The Stikine, or Great River in the native Tlingit language, drains nearly 20,000 square miles and flows over 400 miles from its headwaters in British Columbia to Frederick Sound in Alaska. The far northwest of BC offers explorers huge areas of unspoiled wilderness. Forged in fire, carved with ice, coloured with sprawling verdant forests, crystalline blue lakes, and fragile alpine meadows: welcome to the backcountry.
The Stikine River is navigable downriver from the Grand Canyon of the Stikine, continuing down the river from Telegraph Creek all the way to Wrangell, Alaska, for a fortnight’s travel of 280 miles (459 km). The Stikine was first paddled by Indians in dugout canoes seeking an easy route through the formidable Coast Mountain Range. The river was once busy with sternwheelers transporting prospectors and supplies to the rich goldfields of the Yukon and the Canadian Interior. The Cassiar Gold Rush of 1873-1874 is long past, and paddlewheelers have been replaced by canoes, kayaks and powered boats.
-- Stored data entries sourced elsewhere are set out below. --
Properties predicted by machine learning for materials that may not exist

formula  theory  interface energy [J/m²]
Ag3In/AlGaN2 (0001) Schottky contact  ML-r2SCAN  1.30
LaCu2/ZnS (001) Schottky contact  ML-r2SCAN  -1.78
YIr2/InGaAs2 (001) Schottky contact  ML-r2SCAN  0.35
VRh3/InAlP2 (001) Schottky contact  ML-r2SCAN  -0.08
LaS/CdSe (000-1) Schottky contact  ML-r2SCAN  -0.62
YRh2/GaP (110) Schottky contact  ML-r2SCAN  0.03
HfN on 4H-SiC(0001)  ML-r2SCAN  0.67
ErGa2 on Si(111), with segregated Au  ML-r2SCAN  0.44
Ti3Rh5/CdZnTe2 (110) Schottky contact  ML-r2SCAN  0.98
TiGe2 on CdS(10-10)  ML-r2SCAN  0.44
Zr3Si2/BeTe (110) Schottky contact  ML-r2SCAN  0.69
Na/BeTe (001) Schottky contact  ML-r2SCAN  -1.90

{"compound": "1L MoSSe (Se side down) on an indium(101) electrode", "method": "ML-r²SCAN+rVV10", "unrelaxed separation energy per unit area [J m-2]": 0.44}
{"compound": "1L WSSe (S side down) on an antimony(0001) electrode", "method": "ML-r²SCAN+rVV10", "unrelaxed separation energy per unit area [J m-2]": 0.25}
{"compound": "monolayer TiS3 on 1T-TaS2", "method": "ML-r²SCAN+rVV10", "unrelaxed separation energy per unit area [J m-2]": 0.30}
{"compound": "1L gallium telluride on a silver(111) electrode", "method": "ML-r²SCAN+rVV10", "unrelaxed separation energy per unit area [J m-2]": 0.62}
{"compound": "monolayer GaTe on TiSe2", "method": "ML-r²SCAN+rVV10", "unrelaxed separation energy per unit area [J m-2]": 0.25}
{"compound": "monolayer ZrS2 on Ni(100)", "method": "ML-r²SCAN+rVV10", "unrelaxed separation energy per unit area [J m-2]": 2.08}
{"compound": "1L molybdenum diselenide on a palladium ditelluride electrode", "method": "ML-r²SCAN+rVV10", "unrelaxed separation energy per unit area [J m-2]": 0.29}
{"compound": "monolayer SnSe2 on Al(100)", "method": "ML-r²SCAN+rVV10", "unrelaxed separation energy per unit area [J m-2]": 5.86}
{"compound": "1L molybdenum ditelluride on a nickel disilicide (110) electrode", "method": "ML-r²SCAN+rVV10", "unrelaxed separation energy per unit area [J m-2]": 0.40}
{"compound": "1L molybdenum ditelluride on a zirconium silicon sulfide electrode", "method": "ML-r²SCAN+rVV10", "unrelaxed separation energy per unit area [J m-2]": 0.32}
{"compound": "1L hafnium disulfide on a rhenium(0001) electrode", "method": "ML-r²SCAN+rVV10", "unrelaxed separation energy per unit area [J m-2]": 1.43}
{"compound": "1L platinum ditelluride on a nickel ditelluride electrode", "method": "ML-r²SCAN+rVV10", "unrelaxed separation energy per unit area [J m-2]": 0.40}
{"compound": "monolayer MoS2 on Sb(0001)", "method": "ML-r²SCAN+rVV10", "unrelaxed separation energy per unit area [J m-2]": 0.26}
{"compound": "monolayer MoTe2 on Bi(01-12)", "method": "ML-r²SCAN+rVV10", "unrelaxed separation energy per unit area [J m-2]": 0.36}
{"compound": "1L molybdenum diselenide on a platinum(111) electrode", "method": "ML-r²SCAN+rVV10", "unrelaxed separation energy per unit area [J m-2]": 1.09}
Learned estimates of DFT results for materials that may not exist.

Crystal & Functional & Remark & Static dielectric constant \\
\hline
amorphous calcium aluminum oxynitride (Ca$_{0.69}$Al$_{0.31}$O$_{0.496}$N$_{0.44}$) & ML-r²SCAN & a learned potential made the glass & 14.1 \\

Neural-network predictions for materials that may not exist (not calculations)

Compound, Symmetry, Method, Cohesive energy [eV atom⁻¹]
MgZr(SO4)3, R3c, ML-r2SCAN, 5.06
KSrVSe4, P21/m, ML-r²SCAN+rVV10, 4.08
Ir3HfMg2, "Cmmm, #65", ML-r2SCAN, 5.99
CaHf2ZrN4, R-3m, ML-r2SCAN, 6.85
GeRh12, R-3, ML-r2SCAN, 5.38
Tl7LaRb14Cs7I3Br42, "P-1, #2", ML-r²SCAN+rVV10, 2.91
Cs2HgI2Br2, I-4m2, ML-r²SCAN+rVV10, 2.49
Pd2ScAs2, "P4/nmm, #129", ML-r2SCAN, 4.24
Hf4Nb2SiW4C8, "P4/nmm, #129", ML-r2SCAN, 7.78
HfTeS, "P21/m, #11", ML-r²SCAN+rVV10, 5.44
CdYCsCl6, "P312, #149", ML-r²SCAN+rVV10, 3.77
AlFe3Ta2Sb, "R3m, #160", ML-r2SCAN, 5.28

| Formula | Space group | Method | Remark | Result |
|---|---|---|---|---|
| AsLa<sub>2</sub>Pt<sub>8</sub> | Amm2 | ML-r²SCAN | - | imaginary part of the dielectric constant due to interband transitions at 2 eV 22.9 |
| Tl (0001) deposited on scheelite-structured BaWO<sub>4</sub> (101) | - | ML-r²SCAN+rVV10 | this method failed a lab check | metal–substrate work of adhesion W<sub>a</sub> (not exceeding 2σ_metal) 0.353 J/m² |
| AuBr<sub>4</sub>K | P2<sub>1</sub>/c | ML-r²SCAN+rVV10 | - | electron mass parallel to the c-axis 1.17 mₑ |
| B<sub>2</sub>Cl<sub>5</sub>La<sub>4</sub> | Immm | ML-r²SCAN+rVV10 | - | mean interband ε″ (800–2500 nm) 4.1 |
| Zn2AgAu2 | P4/mbm | ML-r²SCAN | - | formation energy per atom including spin-orbit coupling -0.14 eV/atom |
| Cl<sub>5</sub>PdRb<sub>2</sub> | Cmcm | ML-r²SCAN+rVV10 | - | reflectance at a wavelength of 450 nm 14.2 % |
| MgNiPdTi | F-43m | ML-r²SCAN | - | volume-normalised absorption cross-section of a small spherical particle in water over 400–700 nm 15.6 μm²/μm³ |
| AgAlCdTe<sub>3</sub> | Cc | ML-r²SCAN | - | maximum shear piezoelectric coefficient d 5.8 pC/N |
| Ba<sub>4</sub>Cu<sub>8</sub>NbTe<sub>7</sub> | P-1 | ML-r²SCAN+rVV10 shifted to the HSE06 gap | - | index of refraction for c-polarized light (589 nm) 3.39 |
| GaO<sub>18</sub>Sc<sub>3</sub>Si<sub>4</sub>Ta<sub>2</sub> | P-1 | ML-r²SCAN | - | C44 64.1 GPa |
| Cl<sub>6</sub>NiZr | P-31m | ML-r²SCAN+U+rVV10 | - | separation between the lowest conduction band and the next one of the same spin 0.01 eV |
| CdCu<sub>2</sub>Po<sub>3</sub>SeSi | Cm | ML-r²SCAN | - | maximum shear piezoelectric coefficient d 5.6 pC/N |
Compound; Space group; System; Theory; Work function Φ [eV]
hexagonal CaNb3Zn2; P6/mmm; (21-32) facet; ML-PBEsol; 3.60
cubic RhW; Pm-3m; (110) facet; ML-r2SCAN; 4.83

Estimates, from a fitted model

For each compound: ML-estimated electrical resistivity [μΩ cm]; ML-estimated formation enthalpy [eV atom⁻¹]; ML-estimated bulk modulus [gigapascals]; ML-estimated shear modulus [GPa]; ML-estimated volume per atom [Å^3]
Ni0.99Co0.01Pt: 9 -0.10 230 87 13.09
KNiSe: 75 -0.72 35 16.6 24.4
EuCu4.9Ag0.1: 11 -0.12 90 35.3 15.66
Yb5Sn3: 120 -0.76 47 27.4 29.2
CrPdSi: 190 -0.44 140 63 14.08
Ti3Ir5: 56 -0.77 270 118 14.64
Ba3LiO (P63/mmc): 110 -1.13 14 7.2 40.6
Nd5EuSn3: 200 -0.77 50 29.2 31.1
CaFeNiP2: 90 -0.85 80 59 14.85
Cr2CuS2: 150 -0.60 80 38.6 15.62
ScC2 (C2/c): 24 -0.30 120 62 11.45
NdRh2Pb: 37 -0.62 120 38.7 19.67
NdTa6Si6: 74 -0.59 190 116 16.48
Ca5MnGe3: 190 -0.62 51 32.2 25.5
Al(PdB)2: 34 -0.41 190 73 11.16
La2Ni3Ge6: 49 -0.67 110 51 17.94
A fitted model's guesses for real and hypothetical materials (not calculations).

With ML-r²SCAN, we obtain for the La10Cu7O22 (010) surface (Cmmm) an ionization energy of 5.50 eV. Calculations on the TmBi2O4I (22-1) surface (Cm) with ML-r²SCAN (remark: 4f levels left out) yield an ionization energy of 5.65 eV. Calculations on the RbBrF6 (11-20) surface (R-3) with ML-r2SCAN+rVV10 yield an ionization energy of 8.31 eV. Calculations on the Mn2P3O10 (100) surface (P2_1/m) with ML-r2SCAN+U+rVV10 yield an ionization energy of 7.28 eV. Calculations on the La2MgHfO6 (0001) surface (R-3) with ML-r²SCAN yield an ionization energy of 4.82 eV. With ML-r2SCAN+rVV10, we obtain for the AgSr2SbSe (10-12) surface (P6_3/mmc) an ionization energy of 3.16 eV. With ML-r²SCAN, we obtain for the Mg15Te4Se11 (100) surface (P2_1) an ionization energy of 6.20 eV. With ML-r2SCAN+rVV10, we obtain for the Ca2GeS4 (100) surface (C2/m) an ionization energy of 6.08 eV. With ML-r2SCAN+rVV10, we obtain for the LaLu3I6 (10-1) surface (P2_1/c) an ionization energy of 3.90 eV. With ML-r2SCAN+rVV10, we obtain for the Ba2GeTe2S2 (10-1) surface (P2_1/m) an ionization energy of 4.26 eV. With ML-r²SCAN, we obtain for the (10-11) surface of CaZn2F6 (P-31m) an ionization energy of 8.09 eV. With ML-r²SCAN, we obtain for the (001) surface of GaNb3N6 (P21/m) an ionization energy of 6.01 eV.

Estimates, from a fitted model

# ML-estimated band gap [eV]; ML-estimated characteristic Debye temperature [K]; ML-estimated point of fusion [K]
Ba₂SbPSe₅ = 1.7 179 1119
Tb(AgSe)₃ = 1.1 183 1270
RbEuTi₂O₆ = 2.8 469 1789
Ba₁.₈HfCd₀.₂Te₂S₂ = 1.1 201 1609
RbDy₂CuS₃Se = 1.9 254 1541
As₀.₀₂P₀.₉₈ = 0.46 302 836
Tl₂Al₂SeS₃ = 2.5 185 1114
Li₀.₉₅Zn₀.₀₅Ge₁.₉Al₀.₁N₃ = 3.9 639 1598
CdGeSbP = 0.9 250 842
monoclinic Rb₂SiSe₃ (C2/m) = 2.7 144 904
Cs₅Cu₃SnCl₁₅ = 1.9 143 701
Cs₂AgBi₀.₈₁Sb₀.₁₉Br₆ = 2.1 137 817
H₆PtN₆O₂₀ = 3.2 261 369
ErCl₀.₁₈Br₂.₈₂ = 5.0 142 1115
Cd₁.₀₀₂Te₀.₉₇Sb₀.₀₂₆₃P₀.₀₀₁₇ = 1.4 159 1251
RbSn4V3O12 = 1.8 384 1604
K2In3Cu0.8Tl0.2Se6 = 1.7 174 1017
La1.85Nd0.15Te4O11 = 3.9 275 1275
LiGa2AgO4 = 3.0 402 1516
Ho₂SnS₅ = 1.5 299 1642
SrAs = 0.71 252 1628
tetragonal InS₂ (P4₂/mnm) = 2.0 256 1143
InS₀.₉Se₀.₁ = 1.8 208 1088
KDyGeS₄ = 3.1 227 1285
The (221) surface plane of Cr3AlO (No. 221) was studied in ML-r2SCAN+rVV10, where its surface energy σ equals 1.81 J m-2.
Within ML-r2SCAN+rVV10, amorphous SiO2-B2O3-BaO-GeO2 (12.9 mol% BaO, 11.8 mol% GeO2 and 7.5 mol% B2O3, balance SiO2) (remark: a learned potential made the glass) is found to have a ΔE_f of -2.82 eV atom⁻¹.
ordered BiI1.5Br1.5 (No. 1) was studied in ML-HSE06+D3, where its formation energy equals -0.60 eV atom⁻¹.
a lead(111) contact to 1L-GeS was studied in ML-r2SCAN+rVV10, where its unrelaxed interfacial cleavage energy equals 0.45 J m-2.
the berlinite-structured aluminum phosphate (10−12)/tantalum(110) interface was studied in ML-r2SCAN+rVV10 with HSE06 band edges, where its electron injection barrier equals 2.82 eV.
HfTi6BiSb2Ru2 (No. 5) was studied in ML-r2SCAN, where its incompressibility equals 137 GPa.
amorphous As17Se68Si15 was studied in ML-HSE06 (remark: a learned potential made the glass), where its predicted bandgap without tail states equals 2.53 eV.
Within ML-r2SCAN, Ca2FeCo3Ge4 (P4/mnc) is found to have a predicted VBM–CBM gap of 0.00 eV.
Within ML-r2SCAN, BiMo on amorphous HfO2 (remark: a learned potential made the glass) is found to have a work of separation with slabs frozen at the interface geometry of 0.22 J m-2.
Within ML-r2SCAN, Zr2Ta2Rh (I-4m2) is found to have an incompressibility of 158 GPa.
Within ML-r2SCAN+D3, amorphous Ge19S49Si32 (remark: a learned potential made the glass) is found to have a predicted bandgap without tail states of 1.95 eV.
the hafnium silicate–crystalline WZr interface, interfacial oxygen 7 nm⁻² was studied in ML-r2SCAN (remark: a learned potential made the glass; this method failed a lab check), where its effective work function (EWF) equals 3.95 eV.
a Pd3Sn contact on silicon(111) was studied in ML-r2SCAN with HSE06 band edges (remark: this method failed a lab check), where its electron injection barrier equals 0.62 eV.
The (110) surface plane of ordered BaTe0.25S0.75 (No. 65) (from the bulk band edges) was studied in ML-HSE06, where its ionization energy equals 4.97 eV.
Within ML-r2SCAN, a-SiO2/(Ag,V)O_x/a-HfO2 (Ag:V = 50:50 in the interlayer) (remark: a learned potential made the glass; this method failed a lab check; the HfO2 is largely crystalline) is found to have a threshold voltage shift of -0.616 V.
Within ML-HSE06 + SOC, the gallium antimonide–Al0.0625Ga0.9375As0.3125Sb0.6875 heterointerface, strained to InAs (001) (remark: this method failed a lab check) is found to have a conduction band offset ΔE_c (positive if lower in GaSb) of -0.29 eV.
Within ML-r2SCAN+rVV10, CsH2TeI (Pmma) is found to have an electron effective mass of 0.51 m₀.
the zirconia–crystalline W3Ti interface, interfacial oxygen 4.5 nm⁻² was studied in ML-r2SCAN (remark: a learned potential made the glass; this method failed a lab check), where its effective work function (EWF) equals 3.98 eV.
crystalline HfVN2 on amorphous ZrO2 with 7 O/nm² between them was studied in ML-r2SCAN (remark: a learned potential made the glass; this method failed a lab check), where its effective work function (EWF) equals 4.52 eV.
The (221) surface of Mn3Pd5 (Cmmm) was studied in an ML model of the study of adsorption in HSE06 (starting from r2SCAN+rVV10's structures), where its HSE06 ΔE_ads(O) equals 0.16 eV.
Within ML-r2SCAN, Sr2ZnAlN3 (No. 4) is found to have a formation energy of -0.90 eV atom⁻¹.
an YGe contact on β-Ga2O3(100) was studied in ML-r2SCAN with HSE06 band edges (remark: this method failed a lab check), where its electron injection barrier equals 0.08 eV.
Al0.375Ga0.625Sb/GaAs0.0625Sb0.9375 on InP(110) was studied in ML-HSE06 + SOC (remark: this method failed a lab check), where its valence band offset ΔE_v (positive if lower in GaAs0.0625Sb0.9375) equals -0.10 eV.
Within ML-r2SCAN, LaNiRuGe2 (No. 119) is found to have a formation energy of -0.69 eV atom⁻¹.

The Stikine River area was first explored by Russian fur traders in the late 1700’s and early 1800’s, followed by developers of the Collins Overland Telegraph Trail in the 1860’s. This route was abandoned after cable was laid across the Atlantic, linking North America and Europe.
Don’t even think about boating, canoeing or kayaking the Stikine River into the Grand Canyon of the Stikine, a 61-mile (100-km) stretch of impassable waters that charge through canyons 1,000 feet (300 m) deep. It has only once been bested. Be content with the waters that are runable! At last count, the Grand Canyon of the Stikine, located in the Stikine River Provincial Park, was home to more than 360 mountain goats, which use the sheer canyon walls as effective protection from all natural predators.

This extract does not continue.